Yost, who has let only Volquez and Johnny Cueto reach the six-inning mark this postseason, chose not to go to his bullpen and under the circumstances, he got off light. Yoenis Cespedes, 3 for 19 for the series to that point, fouled an 0–2 pitch off his left knee and spent the next several minutes writhing in agony on the ground. With a chance—not necessarily a great one given the count, admittedly—to break the game open with an able-bodied pinch-hitter such as Kelly Johnson or Juan Uribe, Collins instead let Cespedes stay in the game once he was able to return to the upright position. The banged-up centerfielder popped up and as he limped away, it was difficult to believe that he could have run the bases had he managed a home run, to say nothing of legging out a hit—or avoiding a double play—if he made contact. He later exited the game. As it was, Duda flew out to centerfield, bringing home Granderson with an unearned run, but d’Arnaud grounded out to end the threat.
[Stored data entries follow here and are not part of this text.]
Simulation summary

Compound, Space group, Case, Functional, Remark, m_e* [mₑ], experiment
monoclinic RhTeCl, C2/m, applied [001]–[010] shear of +2.4%, HSE06+D3, doubtful, 0.46, -
tetragonal CsTlSe, P4/nmm, -, SCAN, doubtful, 0.50, -
KGaSiS4, I-4, -, DFT-r2SCAN, doubtful, 1.63, -
monoclinic C₆H₄BBrO₂, C2/c, "(001) biaxial strain, ε = -0.75%", HSE06+D3, -, 1.50, -
orthorhombic Al₃N₂P, Cmc2₁, -, mBJ, -, 0.43, -
monoclinic IrAlCl₆, C2/m, -, optB88-vdW, doubtful, 3.02, -
hexagonal SiO₂, P6₃22, -, r2SCAN+rVV10, -, 0.56, "SiO2 (amorphous): electron mass = 0.5 m_e (film, tunnelling effective mass, thermally grown thin oxide, Fowler-Nordheim tunnelling)"
tetragonal SrCaSn₂O₆, P4/mmm, -, DFT-r2SCAN, -, 0.24, -
hexagonal ZrS₂, P6₃mc, -, rev-vdW-DF2, -, 0.66, -
hexagonal LaSH, P6̄m2, 6 GPa, PBEsol+D3(BJ), -, 0.35, -
rhombohedral CaTlInPbCl₆, R3, -, DFT-HSE06, doubtful, 1.21, -
monoclinic Ga₂AlP₃, Cm, -, mBJ, doubtful, 0.33, -
rhombohedral SrLu₂HfO₆, R3̄, -, MS2, -, 0.43, -
tetragonal BNH₂, P4₃2₁2, -, rVV10, -, 1.71, -
rhombohedral Cd₂InTaO₆, R3, -, r2SCAN-L, -, 0.31, -
beta-Zn₂V₂O₇, C2/m, applied [010]–[100] shear of +5.4%, optB88-vdW, "doubtful: the cells may differ in a second way, such as a distortion that only some of them made, so their differences needn't come from the stated change", 1.53, -
zinc blende AlN, -, 9 GPa, DFT-r2SCAN, -, 0.37, -
pyrite-type MgSe₂, Pa3̄, -, DFT (LDA), -, 0.58, -
monoclinic RbAlP, C2/m, -0.8% strain applied along the [010] axis, TASK, -, 0.63, -
rhombohedral NaSc₂SbO₆, R3, using the NaSc₂BiO₆ cell parameters, DFT-PBEsol, -, 0.62, -
orthorhombic Cs₂AuBi, Cmcm, "(100) biaxial strain, ε = -1.5%", DFT-r2SCAN, doubtful, 0.71, -
cubic MnTiF₆, Fm3̄m, "(111) biaxial strain, ε = -1.5%", DFT-r2SCAN, doubtful, 3.37, -
rhombohedral PbHg₃STe₃, R3m, -, MVS, -, 0.21, -
Sc2GaF9, P-3m1, -2.4% uniaxial strain along [0001], DFT (LDA), doubtful, 4.09, -
trigonal MgAl₂GeO₆, P3̄m1, "-2.4% (0001) biaxial strain, out-of-plane dimension fixed", rev-vdW-DF2, doubtful: the gap is so narrow that the bands may be inverted, 0.43, -
CsOsF6, R-3m, +1% uniaxial strain along [1-100], OFR2, doubtful, 5.83, -
rhombohedral CBrAs, R3m, -, HSE06+D3, -, 1.16, -
orthorhombic Be₂AsN₃, Cmc2₁, -, DFT-r2SCAN, -, 0.55, -
monoclinic C₂₆H₁₆O₂, P2₁/c, "(010) biaxial strain, ε = +3%", r2SCAN+D3(BJ), -, 2.07, -
cubic RbTaO₃, -, using the KTaO₃ cell parameters, DFT-PBEsol, -, 0.38, -
orthorhombic Ba₃Sn₂O₇, Cmmm, -, DFT-PBEsol, -, 0.30, -
orthorhombic WSnO₄, Pnna, applied [010]–[001] shear of +3.6%, DFT-PBEsol, -, 1.63, -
Simulation summary

r2SCAN predicts that calcium nitride hydride [P-3m1, #164] (remark: without LO-TO splitting) has a top optical phonon of 785 cm⁻¹. MACE-MPA-0 (machine-learned potential) predicts that L10 VIr [P4/mmm, #123] (+1% biaxial strain in the (100) plane) (remark: without LO-TO splitting) has a top optical phonon of 204 cm⁻¹. PET-OMAD-S (machine-learned potential) gives Na2BiH [I4mm, #107] (remark: without LO-TO splitting) a top optical phonon of 1562 cm⁻¹. SG4 predicts that Ti [P6/mmm] (+2.4% uniaxial strain along [1-100], other dimensions held) (remark: without LO-TO splitting) has a top optical phonon of 221 cm⁻¹. HSE06+D3(BJ) predicts that AlGaSnI6 [R3, #146] (-0.5% uniaxial strain along [1-100]) (remark: without LO-TO splitting) has a top optical phonon of 385 cm⁻¹. MACE-MPA-0 (machine-learned potential) gives SrHg2Ga2 [I4/mmm, #139] (remark: without LO-TO splitting) a top optical phonon of 128 cm⁻¹. HSE06 gives NbSi4C5 [P3m1, #156] (remark: without LO-TO splitting) a top optical phonon of 896 cm⁻¹. LDA predicts that PbBi2O4 [R-3m, #166] (remark: without LO-TO splitting) has a top optical phonon of 615 cm⁻¹. r2SCAN predicts that LuInS2 [R3m, #160] (remark: without LO-TO splitting) has a top optical phonon of 282 cm⁻¹. PBEsol predicts that YAuGa [P63/mmc, #194] (remark: without LO-TO splitting) has a top optical phonon of 205 cm⁻¹. HSE06 gives LaBiCu2O2Te2 [P4mm] (remark: without LO-TO splitting) a top optical phonon of 407 cm⁻¹. r2SCAN gives HfPbSi2O8 [I-4m2] (remark: without LO-TO splitting) a top optical phonon of 991 cm⁻¹. PET-OMAD-S (machine-learned potential) gives LiMgLaPd2 [I-4m2, #119] (remark: without LO-TO splitting) a top optical phonon of 393 cm⁻¹. r2SCAN predicts that zinc sulfide [P63mc, #186] (at 5 GPa) (remark: without LO-TO splitting) has a top optical phonon of 366 cm⁻¹. Measurements on ZnS (F-43m) at ambient pressure find a highest zone-centre phonon of 277.5 cm⁻¹ (16 K, Raman scattering). PBEsol predicts that Ti3Ru [Fm-3m, #225] (remark: without LO-TO splitting) has a top optical phonon of 227 cm⁻¹. rVV10 predicts that Sn2TiS2Se4 [P-3m1] (+3% biaxial strain in the (0001) plane) (remark: without LO-TO splitting) has a top optical phonon of 246 cm⁻¹. r2SCAN gives In3GaAl2As6 [P-4m2] (remark: without LO-TO splitting) a top optical phonon of 369 cm⁻¹. HSE06 predicts that Ba2Sr2P2O [I4/mmm, #139] (remark: without LO-TO splitting) has a top optical phonon of 337 cm⁻¹. PBEsol predicts that ordered CdSn0.5Si0.5Sb2 [I-42m, #121] (remark: without LO-TO splitting) has a top optical phonon of 331 cm⁻¹. PBEsol gives ordered Ga0.25Al0.75Sb0.75As0.25 [Pmm2, #25] (+0.75% biaxial strain in the (100) plane) (remark: without LO-TO splitting) a top optical phonon of 338 cm⁻¹. r2SCAN predicts that Ga2AlN2P [Imm2, #44] (+0.5% biaxial strain in the (100) plane) (remark: without LO-TO splitting) has a top optical phonon of 653 cm⁻¹. r2SCAN predicts that titanium monotelluride [I41md, #109] (remark: without LO-TO splitting) has a top optical phonon of 246 cm⁻¹. PBEsol gives AgCu8 [I4/mmm, #139] (remark: without LO-TO splitting) a top optical phonon of 235 cm⁻¹. r2SCAN gives TiRh2In [Fm-3m, #225] (remark: without LO-TO splitting) a top optical phonon of 206 cm⁻¹.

Task: estimate the ωB97M(2)//PBE0-D3(BJ) result for the gas-phase reaction Y(NEt2)3 → YH(NEt2)2 + EtN=CHMe (remark: not checked against measurements).
Answer: heat of reaction at 298 K (ΔH, negative if exothermic) 183.8 kJ mol⁻¹

Task: estimate the ωB97M-V//ωB97X-D3(BJ) result for the gas-phase dissociation Ta(NtBu)(NEt2)⁻ → Ta(NEt2) + NtBu⁻ (remark: not checked against measurements).
Answer: energy of dissociation at 0 K 6.24 eV

Q: What does LAK on r2SCAN geometries give for an O atom (bonded to 2 In, 1 Ga and 1 Zn; 3.57 Å from the defect) at interstitial H (charge -1; as a hydroxyl; nearest metals In at 2.3 Å, Zn at 2.5 Å, In at 2.6 Å, Zn at 2.8 Å and In at 2.9 Å) in non-crystalline In–Ga–Zn oxide with [In]:[Ga]:[Zn] = 4:2:3 (remark: such values missed their lab check; a learned potential made the glass; metals trap two of the electrons, and in HSE06 such forms are almost never as stable as charge +1; includes a lasting rearrangement of the glass; the sign means little, as η is near 1)?
A: The oxygen-17 quadrupolar coupling C_Q is 1.91 MHz.

Q: What does r2SCAN+rVV10 give for a substrate-free HfO2 film with a thickness of 6 cation layers, cut parallel to the (100) plane of the polar Pca21 crystal (polar c axis, coverage of 2 NH3 per 25 Å² on each face) (remark: not checked against measurements; it may have no barrier to the lower form; only metastable)?
A: The mean Bader charge of the cations in cation layer 1, counted inward from the surface and averaged over the two faces is 2.61 e, the mean Bader charge of the cations in cation layer 2, counted inward from the surface and averaged over the two faces is 2.66 e and the mean Bader charge of the cations in cation layer 3, counted inward from the surface and averaged over the two faces is 2.66 e.

Q: What does r2SCAN+rVV10 give for a stack of α-In2Se3 (fourfold side down), α-In2Se3 (fourfold side up) and α-In2Se3 (fourfold side down) (bottom to top) in AbBcA CbAaC BcCaB stacking (stacking written from the bottom layer up, anion sites capitalized) (remark: not checked against measurements)?
A: The E_VBM − E_vac(top) at 0.30 of the way from Γ to M is -6.671 eV, the contribution of layer 1 from the bottom to the valence band maximum is 44 %, the contribution of layer 2 from the bottom to the valence band maximum is 56 %, the contribution of layer 3 from the bottom to the valence band maximum is 0.00 %, the vacuum-aligned CBM at the Gamma point (top-side vacuum reference) is -5.814 eV and the layer-projected weight of the conduction band minimum (CBM) on layer 1 from the bottom is 15 %.

Task: estimate the RPBE result for substitutional Al on the Ca sublattice paired with a single Ca vacancy in Al2Ca (No. 227) (remark: not checked against measurements).
Answer: binding energy for Ca vacancy and Al on Ca's site (> 0 is attractive) 0.01 eV

Task: estimate the LAK on r2SCAN geometries result for a Zn atom (bonded to 4 O; 3.91 Å from the defect) at an O vacancy holding one H (charge -1; as H on metal; the missing O was bonded to 2 In and 1 Ga; nearest metals Ga at 2.0 Å, In at 2.7 Å, In at 3.0 Å, In at 3.1 Å and In at 3.4 Å) in non-crystalline In–Ga–Zn oxide with [In]:[Ga]:[Zn] = 10:1:1 (remark: such values missed their lab check; a learned potential made the glass; it may ionize in a larger cell; metals trap two of the electrons, and in HSE06 such forms are almost never as stable as charge +1; includes a lasting rearrangement of the glass).
Answer: ⁶⁷Zn quadrupolar coupling constant C_Q 12.3 MHz

Task: estimate the PBE0-D3(BJ)//ωB97X-D3(BJ) result for gaseous SiCl3(OH) (name: trichloro(hydroxy)silane) (remark: not checked against measurements).
Answer: vertical ionization energy 11.36 eV, IP_ad 11.00 eV, adiabatic EA 0.55 eV and E(neutral) − E(anion) at the anion's equilibrium geometry 2.82 eV

Task: estimate the optB88-vdW//rev-vdW-DF2 result for the reaction CH3CHC* → CH2CHC* + H* on Ru(10-11) (remark: the same calculation in rev-vdW-DF2 missed its lab check).
Answer: Ea from the adsorbed reactant 0.36 eV

Task: estimate the r2SCAN with spin–orbit coupling result for YAu2 (I4/mmm) (remark: not checked against measurements).
Answer: total Fermi surface area, summed over both spins 18.8 Å⁻², vF (Fermi-surface average) 7.58 ×10⁵ m/s and g(EF), electronic density of states per atom at the Fermi level 0.346 states/(eV atom)

Task: estimate the r2SCAN result for an O atom (bonded to 1 In, 1 Ga and 1 Zn at 1.87 to 2.10 Å) in amorphous InGaZnO4 (cooled at 3 K/ps) (defect-free, quenched sample 8) (remark: such values missed their lab check; a learned potential made the glass).
Answer: oxygen-17 quadrupolar coupling C_Q -4.64 MHz and electric field gradient asymmetry parameter 0.72

Q: What does r2SCAN+rVV10 give for H2O adsorbed on hydroxylated wurtzite ZnO(0001) with 5.6 bridging OH per nm² (associative (non-dissociative) adsorption at 0.92 nm⁻²) (remark: the slab has an unscreened polarization field; a bond of the surface opens)?
A: The minimum O-Zn distance between adsorbate O and surface Zn is 2.02 Å, the H-bond distance (shortest), adsorbate O-H donor, H···O acceptor is 1.60 Å and the largest O-H bond length change upon adsorption is 0.056 Å.

Q: What does ωB97X-D3(BJ) give for gaseous Pt(PMe3)⁺ (doublet, cation of: (trimethylphosphine)platinum)?
A: The Pt–P distance is 2.189 Å.

Task: estimate the PBEsol (partly with r2SCAN force constants) + T-matrix and Boltzmann transport result for substitutional P on the In site (P_In) in bixbyite indium oxide (No. 206) (In site with C2 symmetry, charge state +2, free-carrier scattering neglected, defect concentration 1 × 10²⁰ cm⁻³) (remark: the same calculation in r2SCAN missed its lab check on dopants that give free carriers; the defect's scattering is probably a little low).
Answer: κL (300 K, defect IFC perturbation only) 7.82 W m-1 K-1

Q: What does ωB97X-D3(BJ) give for gaseous RuBr(CO)4 (name: bromotetracarbonylruthenium)?
A: The zero point energy (ZPE) is 0.929 eV.

Task: estimate the r2SCAN result for an O vacancy holding one H (charge 0; as H on metal; the missing O was bonded to 2 Ga and 2 Zn; nearest metals Zn at 1.4 Å, Ga at 1.9 Å, Ga at 2.3 Å, Zn at 2.6 Å and Zn at 3.0 Å) in amorphous In-Ga-Zn oxide (In:Ga:Zn = 1:1:4) (remark: not checked against measurements; a learned potential made the glass; this form is never the stable one in HSE06).
Answer: root-mean-square width of the entire electron spin resonance spectrum arising from indium, gallium and hydrogen hyperfine interactions 48.0 mT, rms EPR linewidth ΔB_rms (whole pattern, In, Ga and H hyperfine structure, top-contributing nucleus left out) 4.9 mT and participation ratio P of the spin distribution (~160-atom cell, whole cell = 1) 0.050

Q: What does r2SCAN give for an added fluorine atom in amorphous Mo2C (in one cell, at the highest saddle of the easiest endless path, with nearby atoms Mo 2.04, Mo 2.12, Mo 2.28, C 2.30, Mo 2.50, Mo 2.58 Å away, without zero-point energy) (remark: not checked against measurements; for H in metallic glasses such barriers are mostly above the measured ones; a learned potential made the glass)?
A: The activation energy Qp for permeation from gaseous F2 on a per-atom basis is 0.01 eV.

Task: estimate the detailed balance with unit sticking on optB88-vdW//rev-vdW-DF2 result for CH3NCH2* on Si-terminated NiSi2(111) (remark: the same calculation in rev-vdW-DF2 missed its lab check on binding energies).
Answer: log10 of the desorption rate constant in s⁻¹ at 200 °C 3.2, log10 of the desorption rate constant in s⁻¹ at 300 °C 5.7 and log10 of the desorption rate constant in s⁻¹ at 400 °C 7.4

Q: What does transition-state theory on ωB97M-V//r2SCAN+rVV10 give for the reaction [C5H7O2]* + Hf(NO3)4 → NO3* + [C5H7O2]Hf(NO3)3 at a full inhibitor layer of acetylacetone (enol) (bound by Hacac + NH2* → C5H7O2* + NH3; 3.4 per nm²), less one molecule per cell, on a-Si3N4 with 4.3 NH2/nm² and 4.3 NH/nm² (1.16 nm² supercell, gas pressure 10 Pa) (remark: not checked against measurements; from a constrained structure, not a true saddle; its edge-sharing tetrahedra may be unusually reactive; one patch of a glass that a learned potential made; the slab has a lower form; with estimated vibrations)?
A: The common logarithm of the forward reaction rate coefficient (per second, from the adsorbed state) at 250 °C is -12.6.

Task: estimate the r2SCAN result for an O atom (bonded to 4 Zn; 3.96 Å from the defect) at interstitial H (charge +1; as a hydroxyl; nearest metals Zn at 2.4 Å, Zn at 2.6 Å, Zn at 2.6 Å, Zn at 3.0 Å and Ga at 3.0 Å) in non-crystalline Ga-Zn oxide of metal composition Ga:Zn = 1:5 (remark: such values missed their lab check; a learned potential made the glass).
Answer: oxygen-17 quadrupolar coupling C_Q -1.47 MHz and electric field gradient asymmetry parameter 0.76

Q: What does HSE06 + transition-state theory with a kT/h prefactor give for an O vacancy near the amorphous SiO2/β-Ga2O3(010) interface (0.8 Å into the β-Ga2O3 from interface 1, total charge +1, reaction: H in the O vacancy → the vacancy + H on a nearby anion) (remark: one path at one site in one model; may include a change elsewhere in the stack; the products have a lower arrangement; not checked against measurements)?
A: The log10 k_−1 (k_−1 in s⁻¹, reverse step, ZPE-corrected) at 125 °C is 1.8 and the log10 k_−1 (k_−1 in s⁻¹, reverse step, ZPE-corrected) at 400 °C is 6.6.

Q: What does PBEsol on rescaled r2SCAN geometries give for H in an interstitial position (H_i) in titanium aluminide (TiAl) (No. 123) (at 1 bar H2, assuming no compound formation) (remark: not checked against measurements; run without spin, though r2SCAN would give the crystal moments; beyond the dilute limit, so only a formal value)?
A: The common logarithm of the equilibrium H-to-host atom ratio in solid solution at 100 °C is 0.0 and the common logarithm of the equilibrium H-to-host atom ratio in solid solution at 400 °C is -1.6.

Task: estimate the ωB97M-V//PBE0-D3(BJ) result for the gas-phase reaction AuMe3(PMe3) → AuMe2(PMe3) + Me (remark: not checked against measurements).
Answer: DH_298 (bond dissociation enthalpy) 244.4 kJ mol⁻¹, reaction Gibbs energy, ΔrG, at T = 298 K and p = 1 bar 190 kJ mol⁻¹, reaction Gibbs energy, ΔrG, at T = 500 K and p = 1 bar 153 kJ mol⁻¹ and reaction Gibbs energy, ΔrG, at T = 700 K and p = 1 bar 116 kJ mol⁻¹

Task: estimate the rev-vdW-DF2 result for the band of the umbrella of CH3 bonded to Ga (2 modes per cell) at the reacting site after the step O-H* + GaMe3 → O-GaMe2* + CH4 on α-cristobalite SiO2(101) surface with 4.9 single silanol groups per nm² (cell area 1.6 nm²) (remark: such values missed their lab check in r2SCAN+rVV10; the product may have lower forms).
Answer: intensity-weighted mean harmonic frequency 1198 cm-1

Computed values

Ba$_{2}$Ca$_{2}$Ni$_{3}$C$_{5}$ (C2/m) | r2SCAN meta-GGA | spectral reflectance R(λ) at 450 nm 33 % | spectral reflectance R(λ) at 550 nm 33 % | spectral reflectance R(λ) at 633 nm 35 % | spectral reflectance R(λ) at 650 nm 36 %
Fe$_{3}$Al$_{4}$ (I4/mmm) | r2SCAN meta-GGA | avg. Bader vol. (Fe) 17.5 Å³ | avg. Bader vol. (Al) 9.1 Å³
La$_{2}$YGaC (P4/mmm) | r2SCAN meta-GGA | distance between the nearest yttrium and carbon atoms 2.45 angstrom | distance between the nearest lanthanum and carbon atoms 2.60 angstrom | distance between the nearest lanthanum and gallium atoms 3.57 angstrom
CaCm(PO4)2 (P-1) | r2SCAN meta-GGA | atomic volume 12 Å3/atom
Hf10Ga3Sb3 (P-62m) | r2SCAN meta-GGA | interband imaginary permittivity ε″ at 0.5 eV 46 | interband imaginary permittivity ε″ at 0.75 eV 35 | interband imaginary permittivity ε″ at 1 eV 24 | interband imaginary permittivity ε″ at 1.25 eV 25 | interband imaginary permittivity ε″ at 1.5 eV 24 | interband imaginary permittivity ε″ at 2 eV 21
Rb$_{3}$CuHg$_{2}$Cl$_{8}$ (P-3m1) | r2SCAN meta-GGA | r²SCAN energy gap without spin-orbit interaction 0.61 eV
C$_{2}$H$_{8}$Cl$_{3}$CuN (C2/c) | r2SCAN+rVV10 | atomic volume 12 Å3/atom
WNi$_{9}$Ge$_{2}$ (P4/mmm) | r2SCAN meta-GGA | interband imaginary permittivity ε″ at 3 eV 17 | interband imaginary permittivity ε″ at 5 eV 8.8
K$_{3}$Tl$_{3}$SnO$_{8}$ (R-3m) | r2SCAN meta-GGA | avg. Bader vol. (K) 18.8 Å³ | avg. Bader vol. (Tl) 16.6 Å³ | avg. Bader vol. (Sn) 10.4 Å³ | avg. Bader vol. (O) 15.1 Å³
Cs$_{3}$La$_{2}$PuSe$_{6}$ (C2/m) | r2SCAN+rVV10 shifted to the HSE06 gap | n(589 nm) nearly ⊥ ab 2.12 | refractive index for 589 nm light polarised parallel to the b-axis 2.24 | n (λ = 589 nm, E at 3° to a) 2.24
Ba$_{2}$NiO$_{4}$ (I4/mmm) | r2SCAN+U | shear modulus 46.9 GPa | Young's modulus E 121 GPa | Poisson's ratio 0.29 | mass density 6.38 g/cc | bulk modulus of elasticity 94.1 GPa | universal anisotropy index A^U 0.39
PrPS (Pnma) | r2SCAN shifted to the HSE06 gap | refractive index n$_{a}$ at 589 nm 3.42 | refractive index for 589 nm light polarised parallel to the b-axis 3.61 | refractive index for 589 nm light polarised parallel to the c-axis 3.11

Calculated properties

crystal  space group  system  measured  method  calculated bandgap [eV]
Rh  Fm-3m, cubic  biaxially strained by +2% in the (110) plane  unstrained Rh (Fm-3m): band gap 0 eV (a metal, no gap)  AM05  0.0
{"compound": "amorphous InGaZnO4 cooled from the melt at 3 K/ps", "system": "O atom (neighbours Ga at 1.84 Å (which has 4 O), Ga at 1.86 Å (4 O), Zn at 2.07 Å (5 O); H at 2.27 Å; 2.27 Å from the defect) at interstitial H (charge -1; as H on metal; nearest metals In at 1.8 Å, Ga at 1.9 Å, Ga at 2.5 Å, Ga at 2.8 Å and In at 3.8 Å)", "method": "r²SCAN", "remark": "not checked against measurements; a learned potential made the glass; usually not the lowest form at this charge; includes a lasting rearrangement of the glass; without the cell's charged background, about 0.2 eV higher per unit of positive charge; with the core hole its sign may differ", "initial-state O 1s binding energy relative to the average for oxygen in the defect-free film [eV]": -0.11, "initial-state O 1s core-level shift (CLS) from the same atom's binding energy in the pristine structure [eV]": -0.72}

[r2SCAN+U] Li2CoRh2O6 (lithium cobalt rhodium oxide) (C2/m): electron effective mass along the b axis = 2.6 m₀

Sc2In2As3F3 (C2) / HSE / calculated band gap E$_{g}$ 0.87 eV
A-site-ordered perovskite YCr$_{4}$Cu$_{3}$O$_{12}$ / r²SCAN (remark: doubtful) / calculated band gap E$_{g}$ 0.00 eV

For the night, Volquez generated eight swings and misses from among his 90 pitches, four on his changeup, three on his sinker and one on his knuckle-curve. The sinker was the finishing pitch for three of his strikeouts (one looking), with the changeup and knuckle-curve each accounting for one as well.

Once he departed, Hererra, Luke Hochevar and Davis combined for six shutout innings, allowing only two hits and a walk while striking out six. The vaunted Royals bullpen put up zeroes over its final 10 frames in Games 4 and 5, shutting the door when they had to. Had the Mets been able to approach such a performance, they’d still be playing.